We propose that a person's valuation from consuming an object or possessing an attribute is increasing in others' unmet excess desire for it. Such dominance-seeking helps explain a host of market anomalies and generates novel predictions in a variety of domains. In bilateral exchange, there is a reluctance to trade, and people exhibit a social endowment effect. The value of consuming a good increases in its scarcity, which generates a motive for exclusion. Randomly excluding potential consumers from the opportunity to acquire a product will increase profits for a classic monopolist and a seller's revenue in first-price auctions. We test the predictions of the model empirically in both competitive and non-competitive environments.  When auctioning a private good, randomly excluding people from the opportunity to bid substantially increases bids amongst those who retain this option. Exclusion leads to bigger gains in expected revenue than increasing competition through inclusion.

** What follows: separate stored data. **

"CHCHC*": 5.3, "H*": 0.15}, "most_limiting_step": "None was confirmed. Making Rh(CH2CHCHCH2)(Cp)* → Rh(CH2CHCCH2)(Cp)* + H* ten times faster both ways raises the growth a few cycles later from 0.00083 to 0.0016, the most of 18 tried that pile up no residue, but that gain fades. Over the last 20 of 200 more cycles the mean growth is 2.8e-05 with that haste, and 2.6e-05 without. No other step was followed so long."}}, "r²SCAN+rVV10": {"outcomes": {"50 °C": "self-limited growth, with solid RhI3 favoured", "75 to 125 °C": "no growth of Rh", "150 to 625 °C": "self-limited growth", "650 °C": "unlimited growth, with solid C favoured"}, "°C": [100, 150, 200, 250, 300, 350, 400], "Rh in a cycle": [0, 0.85, 0.49, 2.9, 2.6, 2.2, 2.0], "Rh from the precursor alone, with no sink for its carbon": [0, 0, 0, 0, 0, 0, 0], "Rh from the precursor alone, if its residues can form solids, and its carbon graphite, with no barrier": [0, 0, 0, 0, 0.011, 0, 0], "still_changing_in_the_last_cycle": "75 and 150 °C", "C left in broken ligands by its first dose": [15, 15, 15, 16, 17, 17, 18]}, "optB88-vdW": {"outcomes": {"50 °C": "no growth of Rh, with solid RhI3 favoured", "75 to 100 °C": "no growth of Rh", "125 °C": "no growth of Rh, with solid C favoured", "150 to 300 °C": "self-limited growth, with solid C favoured", "325 to 550 °C": "self-limited growth", "575 to 650 °C": "unlimited growth, with solid C favoured"}, "°C": [100, 150, 200, 250, 300, 350, 400], "Rh in a cycle": [0.1, 0.17, 0.21, 0.28, 1.8, 1.8, 1.7], "Rh from the precursor alone, with no sink for its carbon": [0.012, 0, 0, 0, 0, 0, 0.0095], "Rh from the precursor alone, if its residues can form solids, and its carbon graphite, with no barrier": [0.012, 0, 0, 0, 0.007, 0, 0], "still_changing_in_the_last_cycle": "75 °C", "C left in broken ligands by its first dose": [7.1, 12, 13, 14, 14, 14, 14], "at_125_°C_where_the_cycles_give_no_growth": {"left_on_each_nm2": {"I*": 7.0, "CCHCHCHC*": 2.0, "CHCHC*": 1.4, "Rh(cyclo[CCHCHCHCH])(CH2CHCHCH2)*": 0.053}, "most_limiting_step": "Rh(CH2CHCHCH2)(Cp)* → Rh(Cp)* + CH2CHCHCH2*, in the dose and purge of Rh(CH2CHCHCH2)Cp. Its barrier on the bare face is 0.53 eV. Made ten times faster both ways, it raises the growth a few cycles later from 0.095 to 0.21, the most of 17 tried that pile up no residue. Over the last 20 of 200 more cycles the mean growth is 0.21 with that haste, and 0.1 without."}}, "RPBE": {"outcomes": {"50 to 75 °C": "self-limited growth", "100 to 275 °C": "no growth of Rh, with solid C favoured", "300 to 425 °C": "self-limited growth, with solid C favoured", "450 to 650 °C": "self-limited growth"}, "°C": [100, 150, 200, 250, 300, 350, 400], "Rh in a cycle": [0.043, 0.0078, 0, 0.023, 0.16, 0.42, 0.54], "Rh from the precursor alone, with no sink for its carbon": [0, 0, 0, 0, 0, 0, 0], "Rh from the precursor alone, if its residues can form solids, and its carbon graphite, with no barrier": [0, 0, 0, 0.0092, 0, 0.076, 2.4], "still_changing_in_the_last_cycle": "100 and 150 °C", "C left in broken ligands by its first dose": [4.3, 8.4, 9.8, 11, 10, 9.0, 7.5]}, "rev-vdW-DF2, if every adsorbate crowds every other": {"50 to 125 °C": "no growth of Rh", "150 to 200 °C": "no growth of Rh, with solid C favoured", "225 to 300 °C": "self-limited growth, with solid C favoured", "325 to 600 °C": "self-limited growth", "625 to 650 °C": "unlimited growth, with solid C favoured"}, "rev-vdW-DF2, if a metal atom can join or leave the film with one halogen, as at a kink": {"50 to 100 °C": "no growth of Rh", "125 °C": "self-limited growth, with solid C favoured", "150 °C": "no growth of Rh", "175 °C": "self-limited growth", "200 to 275 °C": "self-limited growth, with solid C favoured", "300 to 600 °C": "self-limited growth", "625 to 650 °C": "unlimited growth, with solid C favoured"}}, "one_simulated_cycle": {"about": "Cycle 3 of rev-vdW-DF2's simulation at 350 °C, on each nm². Only the largest amounts are given.", "doses": [{"dose": "Rh(CH2CHCHCH2)Cp", "gases_given_off_less_taken_up": {"H2(g)": 5.1, "Rh(CH2CHCHCH2)Cp(g)": -1.8, "CpH(g)": 0.17, "CH2CHCHCH2(g)": 0.018}, "left_after_its_purge": {"I*": 4.3, "CCHCHC*": 1.8, "CCHCHCHC*": 1.6}}, {"dose": "HI", "gases_given_off_less_taken_up": {"HI(g)": -41000, "H2(g)": 21000, "I2(g)": 21000, "I(g)": 3.1, "C2H2(g)": 0.15}, "left_after_its_purge": {"I*": 6.6, "CCHCHCHC*": 1.9, "CCHCHC*": 1.4}}, {"dose": "H2", "gases_given_off_less_taken_up": {"H2(g)": -26, "CH4(g)": 14, "HI(g)": 2.4, "C2H4(g)": 0.26, "CpH(g)": 0.073, "CH2CHCHCH2(g)": 0.029}, "left_after_its_purge": {"I*": 4.3, "C*": 0.057}}]}, "simulated_window_up_to_400_°C": {"rev-vdW-DF2": "175 and 300 to 400 °C", "r²SCAN+rVV10": "150 to 400 °C", "optB88-vdW": "325 to 400 °C", "RPBE": "50 to 75 °C", "agreement": "All have one, but no temperature is in all of them.", "rev-vdW-DF2, if every adsorbate crowds every other": "325 to 400 °C", "rev-vdW-DF2, if a metal atom can join or leave the film with one halogen, as at a kink": "175 and 300 to 400 °C", "what the precursor's own deposition leaves of each window if its carbon can also become graphite with no barrier": {"rev-vdW-DF2": "175 and 300 to 400 °C", "r²SCAN+rVV10": "150 to 400 °C", "optB88-vdW": "325 to 400 °C", "RPBE": "50 to 75 °C"}, "caveat": "Within rev-vdW-DF2's window, a long dose of the precursor by itself favours solid C. It might go on decomposing on that solid, which the model can't show, so a real window may end far lower.", "solids_within_a_cycle": "At 350 °C rev-vdW-DF2 favours solid C after Rh(CH2CHCHCH2)Cp, by 0.97 eV an atom; and C after HI, by 0.84 eV an atom. The model keeps such atoms on top, for another dose to remove, so a real film may be less pure, or that solid.", "self-limited growth, without the window's other conditions": {"rev-vdW-DF2": "125 and 175 to 400 °C", "r²SCAN+rVV10": "50 and 150 to 400 °C", "optB88-vdW": "150 to 400 °C", "RPBE": "50 to 75 and 300 to 400 °C"}}}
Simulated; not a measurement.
{"title": "Si₂H₆(g) → SiH₃* + SiH₃*, at two neighbouring rebonded atoms at a step's foot (bare Si and bare Si) on otherwise H-covered Si(001)-2×1 with rebonded SB steps", "sort": "dissociative adsorption", "process": "epitaxy on Si from the vapour, or its doping, pretreatment or contamination", "equation": "Si₂H₆(g) → SiH₃* + SiH₃*", "surface": "H-covered Si(001)-2×1 with rebonded SB steps: a strip of the top layer, three dimers long, that repeats every eight surface spacings. The steps cross its dimer rows, and the lower terrace's first atoms are bonded to their edges. Each dangling bond bears H, except at the reacting site. The site is two neighbouring rebonded atoms at a step's foot (Si and Si), which are bare. What it costs to uncover a site isn't counted. In the equation, * marks a group on the surface.", "molecules": ["disilane"], "series": [{"series": "dissociative adsorption, as the face changes (reaction: Si₂H₆(g) → SiH₃* + SiH₃*; crystal: Si; cover of the other sites: H)", "what_changes": "the face", "here": "(001)-2×1 with rebonded SB steps, at two neighbouring rebonded atoms at a step's foot (bare Si and bare Si)"}, {"series": "dissociative adsorption, as the reaction changes (crystal: Si; face: (001)-2×1 with rebonded SB steps; cover of the other sites: H; at two neighbouring rebonded atoms at a step's foot (bare Si and bare Si))", "what_changes": "the reaction", "here": "Si₂H₆(g) → SiH₃* + SiH₃*"}, {"series": "dissociative adsorption, as the site changes (reaction: Si₂H₆(g) → SiH₃* + SiH₃*; crystal: Si; face: (001)-2×1 with rebonded SB steps; cover of the other sites: H)", "what_changes": "the site", "here": "at two neighbouring rebonded atoms at a step's foot (bare Si and bare Si)"}, {"series": "dissociative adsorption, as the site's atoms change (reaction: Si₂H₆(g) → SiH₃* + SiH₃*; crystal: Si; face: (001)-2×1 with rebonded SB steps; cover of the other sites: H; site: two neighbouring rebonded atoms at a step's foot)", "what_changes": "the site's atoms", "here": "at two neighbouring rebonded atoms at a step's foot (bare Si and bare Si)"}], "method": {"slab": "The slab has 7 atomic layers, and was built at the bulk's r²SCAN+rVV10 lattice constants. Its lowest two layers are held, as is the underside's ending of H. The top's reconstruction and cover were chosen, and weren't tested against others. For this record DFT relaxed all but the 128 held atoms of the slab's 294 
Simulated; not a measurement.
{"formula": "Sc8In", "space_group": "I4/mmm", "property": "magnetic ground state among collinear orders", "method": {"name": "r²SCAN", "program": "dft", "known_error": "On metals with no moment on V to Ni or in an f shell in our tests, it told rightly whether a magnet has a net moment or is an antiferromagnet in 4 of 7, gave moments to 7 of 18 that have no magnetic order, and made weak magnets' moments several times too large. Its competing phases and elements may have used any of our builds. Put on one zero, their energies agreed within 0.13 meV per atom in nine of ten, but about one magnetic run in fifty ended in another state."}, "notes": ["The moments are spins alone, and a site's is that within a sphere whose radius is about 0.4 of its atom's shortest bond.", "A label such as Sc1 counts that element's sites, in the structure's order."], "caution": "Some of these results are doubtful; see the notes after them.", "structure": {"cell": {"a": 9.921, "c": 4.461}, "sites": [["Sc", "8h", 0.338, 0.338, 0], ["Sc", "8i", 0.3333, 0, 0], ["In", "2a", 0, 0, 0]], "relaxed_in": "r²SCAN", "starting_structure": "a calculated one from the Alexandria database"}, "values": {"magnetic_order": "antiferromagnetic", "kind_of_order_is_decided_in_this_method": false, "net_moment_μB_per_formula_unit": 0.0, "site_moments_μB": {"Sc1": [0.41, -0.41], "Sc2": [0.31, -0.31]}, "list_of_orders": [{"order": "parallel spins (0.5 μB on Sc)", "energy_meV_per_magnetic_atom": 0}, {"order": "spins opposed in none of the Sc1–Sc1 pairs at 3.19 Å, none of the Sc1–Sc2 pairs at 3.25 Å, all of the Sc2–Sc2 pairs at 3.27 Å, none at 3.30 Å, none at 4.58 Å and none at 4.61 Å", "energy_meV_per_magnetic_atom": 0.3}, {"order": "parallel spins (0.4 μB on only half of the Sc)", "energy_meV_per_magnetic_atom": 1.4}, {"order": "the ground state's order (spins opposed in none of the Sc1–Sc1 pairs at 3.19 Å, half of the Sc1–Sc2 pairs at 3.25 Å, half of the Sc2–Sc2 pairs at 3.27 Å, none at 3.30 Å, all at 4.58 Å and none at 4.61 Å)", "energy_meV_per_magnetic_atom": 1.9}, {"order": "spins opposed in all of the Sc1–Sc1 pairs at 3.19 Å (0.3 μB on only half of the Sc)", "energy_meV_per_magnetic_atom": 12.3}]}, "ground_state": {"method": "r²SCAN", "program": "dft", "energy_above_hull_meV_per_atom": 73}, "notes_on_the_results": {"notes": ["By their coarse meshes of k-points, the list's energies can be several meV off.", "The magnetic order is undecided, since the lowest states are too close to rank with confidence. One of them has a net moment of 2.5 μB per formula unit, and the values are for another. Spins are parallel out to 3.21 Å, and opposed in half of the Sc1–Sc2 pairs at 3.23 Å and in half of the Sc2–Sc2 pairs at 3.23 Å. The spins form (001) layers 2.2 Å apart, two up and two down. DFT often gives a metal weak moments that the real one lacks, so this one's may not be real.", "This is the lowest state found from 32 collinear starts. The list's distances and energies, per Sc, are from rougher runs with fewer k-points, on the structure relaxed from parallel spins. With the two compared states relaxed and with the full k-points, this state lies 3.2 meV per Sc below parallel spins. The list leaves out further states, from +5.1 up.", "In its magnetic order, a distortion shifts atoms by up to 0.03 Å, which is averaged out in the structure that is given."]}}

Such effects are absent when those excluded are known to have lower valuations. In basic exchange, a person's willingness to pay for a good increases substantially when others are excluded from the opportunity of buying the same kind of good. Jointly, our two experiments also allow us to rule out a host of alternative explanations. Dominance-seeking has implications for both non-price and price based methods of exclusion: the model generates 'Veblen effects,' rationalises attitudes against redistribution, immigration, and trade, and provides a novel motive for social stratification and discrimination.

Biography

Alex Imas is an Assistant Professor of Behavioral Science at the University of Chicago Booth School of Business, where he has taught Negotiations and Behavioural Economics. Previously, he was the William S. Dietrich II Assistant Professor of Behavioural Economics at Carnegie Mellon University, where he taught Behavioural Economics and Human Judgment and Decision Making. Imas’ research spans a variety of topics across economics and psychology. He has explored the role of incorrect beliefs in discrimination, the prevalence of behavioural biases amongst expert and non-expert investors, and how to better motivate performance by incorporating psychology into incentives. His research has been published in the American Economic Review, Proceedings of the National Academy of Sciences, and Management Science, among others. Imas is the recipient of the New Investigator Award from the Behavioral Science and Policy Association, the Hillel Einhorn New Investigator Award from the Society of Judgment and Decision Making, the Distinguished CESifo Affiliate Award, and the NSF Graduate Research Fellowship. Imas was born in Bender, Moldova. He gained his PhD in Economics at the University of California, San Diego and earned a BA from Northwestern University. Prior to graduate school, Imas helped found a startup and co-authored several patents as part of its intellectual property strategy.